**EXERCISE INSTRUCTIONS:** Your reply should be the following data, copied exactly.

**GIVEN INFORMATION:**

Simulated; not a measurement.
{"formula": "Ca2ScNi3As4", "space_group": "P-4m2", "property": "plasma frequency and Fermi velocity", "method": {"name": "r²SCAN", "program": "The DFT code and BoltzTraP2 26.3.1", "known_error": "In our tests on 28 metals, its plasma frequencies missed the measured ones by 13% in the median and were mostly too high, most of all in the magnets Fe and FeSn, at 1.7 and 2.6 times the measured."}, "notes": ["BoltzTraP2 interpolated the bands from 1887 irreducible k-points. The sums over the Fermi surface are at 300 K, without spin–orbit coupling. The plasma frequency is Drude's, unscreened. All electrons are taken to have one mean free path λ, which isn't calculated. Correlations that make electrons heavier are left out."], "structure": {"cell": {"a": 4.17, "c": 10.203}, "sites": [["Ca", "2g", 0, 0.5, 0.2717], ["Sc", "1a", 0, 0, 0], ["Ni", "1b", 0.5, 0.5, 0], ["Ni", "2g", 0, 0.5, 0.6099], ["As", "1c", 0.5, 0.5, 0.5], ["As", "1d", 0, 0, 0.5], ["As", "2g", 0, 0.5, 0.8464]], "relaxed_in": "r²SCAN", "starting_structure": "a calculated one from the Alexandria database"}, "values": {"plasma_frequency_eV": 2.75, "rms_fermi_velocity_1e5_m_per_s": 3.64, "resistivity_times_mean_free_path_1e-16_ohm_m2": 27.8, "lowest_plasma_frequency_eV": 1.14, "highest_plasma_frequency_eV": 3.27, "resistivity_times_mean_free_path_along_best_axis_1e-16_ohm_m2": 20.5, "resistivity_times_mean_free_path_along_worst_axis_1e-16_ohm_m2": 95.8}, "ground_state": {"method": "r²SCAN", "program": "dft", "energy_above_hull_meV_per_atom": 98, "magnetic_order": "none"}, "notes_on_the_results": {"notes": ["The plasma frequency is 3.27 eV in the ab plane and 1.14 along c, with a root mean square of 2.75. On their own k-mesh, these sums have 0.39 states per eV and atom at the Fermi level.", "The resistivity times λ is 20.5 × 10⁻¹⁶ Ω m² in the ab plane and 95.8 along c, with a harmonic mean of 27.8."]}, "run_times": {"this_property": ["r²SCAN single point with band energies (10 atoms, 256 k-points, bands at 50 k-points): 31 s on 4 vCPUs (AMD EPYC).", "r²SCAN single point with band energies, 9 runs (10 atoms, 256 k-points): from 13 s (bands at 126 k-points) to 42 s (bands at 944 k-points) on 16 vCPUs (AMD EPYC), summing to 4.2 min.", "BoltzTraP2, band interpolation and Boltzmann transport, 5 runs (10 atoms, 6 bands): from 4 s (50 irreducible k-points) to 26 s (1,887 irreducible k-points) on 4 vCPUs (Intel Xeon), summing to 43 s.", "Together these used 73 vCPU-minutes."]}}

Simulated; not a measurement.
{"series": "Core levels after adsorption of OHx on bare Rh(111)", "what_changes": "the number of H", "about": "These values are gathered from the members' own records, and the series may have further members that aren't given here. A pair of members is compared in the methods that have both. The methods disagree on it if two put it in opposite orders, each by more than any stated margin, and it's otherwise too close to tell if one is within that margin. Signs are counted likewise. A percentage is null where the mean size is within the margin. Agreement between methods doesn't show that they're right.", "quantities": [{"quantity": "O 1s binding energy from the Fermi level, in eV", "methods_and_checks": ["Plane-wave PAW DFT in VASP 6.6.1, as the difference of total energies with and without a core hole, corrected on a surface for the hole's periodic images. Each functional takes the same structure, which r²SCAN+rVV10 in our DFT code relaxed, mostly from a learned potential's proposal. Each element's binding energies are tied to one measured line, so the functionals' agreement on their size shows little, and it's their changes between members that test them. A member with unlike atoms of an element gives the sort that its note names. Outside metals each face has its own zero, its vacuum level, so a change of binding energy between faces includes that of their potentials, and spectra wouldn't show it as it stands. Members can differ in their site and coverage, and their own records have the known errors."], "members": [{"member": "O", "note": "1s of O, bonded to 3 Rh of the surface", "r²SCAN": 529.82, "RPBE": 529.97, "PBEsol": 530.19}, {"member": "OH", "note": "1s of O in OH, bonded to H, and to 3 Rh of the surface", "r²SCAN": 531.28, "RPBE": 531.31, "PBEsol": 531.46}, {"member": "H2O", "note": "1s of O in H2O, bonded to 2 H, and to Rh of the surface", "r²SCAN": 533.15, "RPBE": 533.07, "PBEsol": 533.0}], "agreement": {"margin": 0.1, "all methods": {"on_each_member's_sign": {"agree": 3, "disagree": 0}, "on_each_pair's_order": {"agree": 3, "disagree": 0}}, "RPBE against r²SCAN": {"on_each_member's_sign": {"agree": 3, "disagree": 0}, "on_each_pair's_order": {"agree": 3, "disagree": 0}, "mean_difference": 0.0333, "mean_absolute_difference_as_percent_of_the_mean_size": 0.0, "mean_absolute_difference_in_changes_between_members_as_percent_of_their_mean_size": 6.9}, "PBEsol against r²SCAN": {"on_each_member's_sign": {"agree": 3, "disagree": 0}, "on_each_pair's_order": {"agree": 3, "disagree": 0}, "mean_difference": 0.133, "mean_absolute_difference_as_percent_of_the_mean_size": 0.0, "mean_absolute_difference_in_changes_between_members_as_percent_of_their_mean_size": 15.6}}}, {"quantity": "shift from the substrate's own line, of a surface atom that the species has changed, in eV", "methods_and_checks": ["Plane-wave PAW DFT in VASP 6.6.1, as the difference of total energies with and without a core hole, corrected on a surface for the hole's periodic images. Each functional takes the same structure, which r²SCAN+rVV10 in our DFT code relaxed, mostly from a learned potential's proposal. Each element's binding energies are tied to one measured line, so the functionals' agreement on their size shows little, and it's their changes between members that test them. A member with unlike atoms of an element gives the sort that its note names. Outside metals each face has its own zero, its vacuum level, so a change of binding energy between faces includes that of their potentials, and spectra wouldn't show it as it stands. Members can differ in their site and coverage, and their own records have the known errors."], "members": [{"member": "O", "note": "3d5/2 of surface Rh bonded to 9 Rh, and to O of the species", "r²SCAN": -0.11, "RPBE": -0.14, "PBEsol": -0.14}, {"member": "OH", "note": "3d5/2 of surface Rh bonded to 9 Rh, and to O of the species", "r²SCAN": -0.31, "RPBE": -0.32, "PBEsol": -0.31}, {"member": "H2O", "note": "3d5/2 of surface Rh bonded to 9 Rh, and to O of the species", "r²SCAN": -0.2, "RPBE": -0.24, "PBEsol": -0.22}], "agreement": {"margin": 0.1, "all methods": {"on_each_member's_sign": {"agree": 3, "disagree": 0}, "on_each_pair's_order": {"agree": 1, "disagree": 0, "too_close_to_tell": 2}}, "RPBE against r²SCAN": {"on_each_member's_sign": {"agree": 3, "disagree": 0}, "on_each_pair's_order": {"agree": 1, "disagree": 0, "too_close_to_tell": 2}, "mean_difference": -0.0267, "mean_absolute_difference_as_percent_of_the_mean_size": 12.9, "mean_absolute_difference_in_changes_between_members_as_percent_of_their_mean_size": 15.0}, "PBEsol against r²SCAN": {"on_each_member's_sign": {"agree": 3, "disagree": 0}, "on_each_pair's_order": {"agree": 1, "disagree": 0, "too_close_to_tell": 2}, "mean_difference": -0.0167, "mean_absolute_difference_as_percent_of_the_mean_size": 8.1, "mean_absolute_difference_in_changes_between_members_as_percent_of_their_mean_size": 15.0}}}]}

**SOLUTION:**
Simulated; not a measurement.
{"formula": "Ca2ScNi3As4", "space_group": "P-4m2", "property": "plasma frequency and Fermi velocity", "method": {"name": "r²SCAN", "program": "The DFT code and BoltzTraP2 26.3.1", "known_error": "In our tests on 28 metals, its plasma frequencies missed the measured ones by 13% in the median and were mostly too high, most of all in the magnets Fe and FeSn, at 1.7 and 2.6 times the measured."}, "notes": ["BoltzTraP2 interpolated the bands from 1887 irreducible k-points. The sums over the Fermi surface are at 300 K, without spin–orbit coupling. The plasma frequency is Drude's, unscreened. All electrons are taken to have one mean free path λ, which isn't calculated. Correlations that make electrons heavier are left out."], "structure": {"cell": {"a": 4.17, "c": 10.203}, "sites": [["Ca", "2g", 0, 0.5, 0.2717], ["Sc", "1a", 0, 0, 0], ["Ni", "1b", 0.5, 0.5, 0], ["Ni", "2g", 0, 0.5, 0.6099], ["As", "1c", 0.5, 0.5, 0.5], ["As", "1d", 0, 0, 0.5], ["As", "2g", 0, 0.5, 0.8464]], "relaxed_in": "r²SCAN", "starting_structure": "a calculated one from the Alexandria database"}, "values": {"plasma_frequency_eV": 2.75, "rms_fermi_velocity_1e5_m_per_s": 3.64, "resistivity_times_mean_free_path_1e-16_ohm_m2": 27.8, "lowest_plasma_frequency_eV": 1.14, "highest_plasma_frequency_eV": 3.27, "resistivity_times_mean_free_path_along_best_axis_1e-16_ohm_m2": 20.5, "resistivity_times_mean_free_path_along_worst_axis_1e-16_ohm_m2": 95.8}, "ground_state": {"method": "r²SCAN", "program": "dft", "energy_above_hull_meV_per_atom": 98, "magnetic_order": "none"}, "notes_on_the_results": {"notes": ["The plasma frequency is 3.27 eV in the ab plane and 1.14 along c, with a root mean square of 2.75. On their own k-mesh, these sums have 0.39 states per eV and atom at the Fermi level.", "The resistivity times λ is 20.5 × 10⁻¹⁶ Ω m² in the ab plane and 95.8 along c, with a harmonic mean of 27.8."]}, "run_times": {"this_property": ["r²SCAN single point with band energies (10 atoms, 256 k-points, bands at 50 k-points): 31 s on 4 vCPUs (AMD EPYC).", "r²SCAN single point with band energies, 9 runs (10 atoms, 256 k-points): from 13 s (bands at 126 k-points) to 42 s (bands at 944 k-points) on 16 vCPUs (AMD EPYC), summing to 4.2 min.", "BoltzTraP2, band interpolation and Boltzmann transport, 5 runs (10 atoms, 6 bands): from 4 s (50 irreducible k-points) to 26 s (1,887 irreducible k-points) on 4 vCPUs (Intel Xeon), summing to 43 s.", "Together these used 73 vCPU-minutes."]}}

Simulated; not a measurement.
{"series": "Core levels after adsorption of OHx on bare Rh(111)", "what_changes": "the number of H", "about": "These values are gathered from the members' own records, and the series may have further members that aren't given here. A pair of members is compared in the methods that have both. The methods disagree on it if two put it in opposite orders, each by more than any stated margin, and it's otherwise too close to tell if one is within that margin. Signs are counted likewise. A percentage is null where the mean size is within the margin. Agreement between methods doesn't show that they're right.", "quantities": [{"quantity": "O 1s binding energy from the Fermi level, in eV", "methods_and_checks": ["Plane-wave PAW DFT in VASP 6.6.1, as the difference of total energies with and without a core hole, corrected on a surface for the hole's periodic images. Each functional takes the same structure, which r²SCAN+rVV10 in our DFT code relaxed, mostly from a learned potential's proposal. Each element's binding energies are tied to one measured line, so the functionals' agreement on their size shows little, and it's their changes between members that test them. A member with unlike atoms of an element gives the sort that its note names. Outside metals each face has its own zero, its vacuum level, so a change of binding energy between faces includes that of their potentials, and spectra wouldn't show it as it stands. Members can differ in their site and coverage, and their own records have the known errors."], "members": [{"member": "O", "note": "1s of O, bonded to 3 Rh of the surface", "r²SCAN": 529.82, "RPBE": 529.97, "PBEsol": 530.19}, {"member": "OH", "note": "1s of O in OH, bonded to H, and to 3 Rh of the surface", "r²SCAN": 531.28, "RPBE": 531.31, "PBEsol": 531.46}, {"member": "H2O", "note": "1s of O in H2O, bonded to 2 H, and to Rh of the surface", "r²SCAN": 533.15, "RPBE": 533.07, "PBEsol": 533.0}], "agreement": {"margin": 0.1, "all methods": {"on_each_member's_sign": {"agree": 3, "disagree": 0}, "on_each_pair's_order": {"agree": 3, "disagree": 0}}, "RPBE against r²SCAN": {"on_each_member's_sign": {"agree": 3, "disagree": 0}, "on_each_pair's_order": {"agree": 3, "disagree": 0}, "mean_difference": 0.0333, "mean_absolute_difference_as_percent_of_the_mean_size": 0.0, "mean_absolute_difference_in_changes_between_members_as_percent_of_their_mean_size": 6.9}, "PBEsol against r²SCAN": {"on_each_member's_sign": {"agree": 3, "disagree": 0}, "on_each_pair's_order": {"agree": 3, "disagree": 0}, "mean_difference": 0.133, "mean_absolute_difference_as_percent_of_the_mean_size": 0.0, "mean_absolute_difference_in_changes_between_members_as_percent_of_their_mean_size": 15.6}}}, {"quantity": "shift from the substrate's own line, of a surface atom that the species has changed, in eV", "methods_and_checks": ["Plane-wave PAW DFT in VASP 6.6.1, as the difference of total energies with and without a core hole, corrected on a surface for the hole's periodic images. Each functional takes the same structure, which r²SCAN+rVV10 in our DFT code relaxed, mostly from a learned potential's proposal. Each element's binding energies are tied to one measured line, so the functionals' agreement on their size shows little, and it's their changes between members that test them. A member with unlike atoms of an element gives the sort that its note names. Outside metals each face has its own zero, its vacuum level, so a change of binding energy between faces includes that of their potentials, and spectra wouldn't show it as it stands. Members can differ in their site and coverage, and their own records have the known errors."], "members": [{"member": "O", "note": "3d5/2 of surface Rh bonded to 9 Rh, and to O of the species", "r²SCAN": -0.11, "RPBE": -0.14, "PBEsol": -0.14}, {"member": "OH", "note": "3d5/2 of surface Rh bonded to 9 Rh, and to O of the species", "r²SCAN": -0.31, "RPBE": -0.32, "PBEsol": -0.31}, {"member": "H2O", "note": "3d5/2 of surface Rh bonded to 9 Rh, and to O of the species", "r²SCAN": -0.2, "RPBE": -0.24, "PBEsol": -0.22}], "agreement": {"margin": 0.1, "all methods": {"on_each_member's_sign": {"agree": 3, "disagree": 0}, "on_each_pair's_order": {"agree": 1, "disagree": 0, "too_close_to_tell": 2}}, "RPBE against r²SCAN": {"on_each_member's_sign": {"agree": 3, "disagree": 0}, "on_each_pair's_order": {"agree": 1, "disagree": 0, "too_close_to_tell": 2}, "mean_difference": -0.0267, "mean_absolute_difference_as_percent_of_the_mean_size": 12.9, "mean_absolute_difference_in_changes_between_members_as_percent_of_their_mean_size": 15.0}, "PBEsol against r²SCAN": {"on_each_member's_sign": {"agree": 3, "disagree": 0}, "on_each_pair's_order": {"agree": 1, "disagree": 0, "too_close_to_tell": 2}, "mean_difference": -0.0167, "mean_absolute_difference_as_percent_of_the_mean_size": 8.1, "mean_absolute_difference_in_changes_between_members_as_percent_of_their_mean_size": 15.0}}}]}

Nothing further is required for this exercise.